On the first day of my Summer Clerkship in 2016 at the firm of Anspach Meeks Ellenberger LLP in Toledo, Ohio, Mark Meeks, a partner at the firm, sat me down in his office to give me the rundown of what I could expect during my twelve weeks there.  At that meeting, he stressed the importance of the work I would be doing, as well as the fact that most of it would be spent on what was going to turn out to be one of the most important cases the firm would try in years.  He also said something I will never forget: “What you learn in law school is a mile wide and an inch deep.”  He told me I would likely learn more during that summer than I did in my entire first year of law school.  I was skeptical, but by the end of the summer, I would come to understand what he meant.

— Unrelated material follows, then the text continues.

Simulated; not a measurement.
{"formula": "BaGe2O2N2", "space_group": "Pbcn", "property": "band gap", "method": {"name": "HSE06, without phonons or spin–orbit coupling, but for the values that name the coupling", "program": "dft"}, "notes": ["HSE06's band edges were sought on its k-mesh, at points where the ground state's bands lie at or near their edges, and where its own levels pointed to a narrower gap. So a place that symmetry doesn't fix is usually taken from those bands, and is only rough.", "Coordinates of k are in the reciprocal axes of the conventional cell."], "values": {"band_gap_eV": 4.82, "gap_type": "indirect", "valence_top_at": "near k = (0, 0.13, 0)", "conduction_bottom_at": "Γ", "least_direct_gap_eV": 4.86, "least_direct_gap_at": "Γ", "band_gap_with_spin_orbit_eV": 4.83}, "structure": {"cell": {"a": 14.937, "b": 5.467, "c": 5.028}, "sites": [["Ba", "4c", 0, 0.2385, 0.25], ["Ge", "8d", 0.1966, 0.3307, 0.691], ["O", "8d", 0.0873, 0.2419, 0.7561], ["N", "8d", 0.2115, 0.3572, 0.3266]], "relaxed_in": "r²SCAN", "starting_structure": "a guess, made by putting other elements into another crystal's structure, and relaxing or resizing it with learned potentials"}, "ground_state": {"method": "r²SCAN", "program": "dft", "energy_above_hull_meV_per_atom": 1, "band_gap_eV": 3.89, "magnetic_order": "none"}, "notes_on_the_results": {"notes": ["At their nearest, the two edges' k-points lie 0.15 Å⁻¹ apart.", "The gap with spin–orbit coupling is HSE06's, plus the 0.01 eV that the coupling adds to the gap in r²SCAN on this structure."], "on_the_method": {"known_error": "In our tests on crystals other than halides to which it gave 4 to 6 eV, HSE06 missed 14 measured band gaps by 0.4 eV on average, nearly always too narrow, and 28 edges of absorption by as much, either way."}}, "run_times": {"this_property": ["HSE06 single point with band energies (28 atoms, 12 k-points, bands at 7 k-points): 45 s on 16 vCPUs (AMD EPYC).", "r²SCAN+SOC single point with band energies (28 atoms, 24 k-points, with a search for the band edges over many further k-points): 31 s on 16 vCPUs (AMD EPYC).", "Together these used 20 vCPU-minutes.", "Of these, the runs added for a study of the band edges with spin–orbit coupling (methods run: r²SCAN+SOC) used 8.3 vCPU-minutes.", "A calculation may also rest on runs that weren't added for it."]}}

My father, Robert Anspach, is founder and managing partner of the firm.  In his office there is a picture hanging on the wall of a man no older than my father is today.  If I didn’t know any better, I would have guessed it was his father.  It is, however, not a blood relative: it is a picture of Charlie W. Peckinpaugh, Jr., the man who mentored my father during his early, formative years as a practicing attorney, into the effective lawyer he is today. (Pictured above.)

The Master-Apprentice relationship has been around for millennia. (Consider, for example, one of the most well-known teacher-student relationships of Socrates and Plato).  In the study of Yoga (capital “Y,” for union of mind, body, and spirit), those who want to become teachers (or better yet, who are called to be teachers), learn to master their art by studying under this sort of tutelage.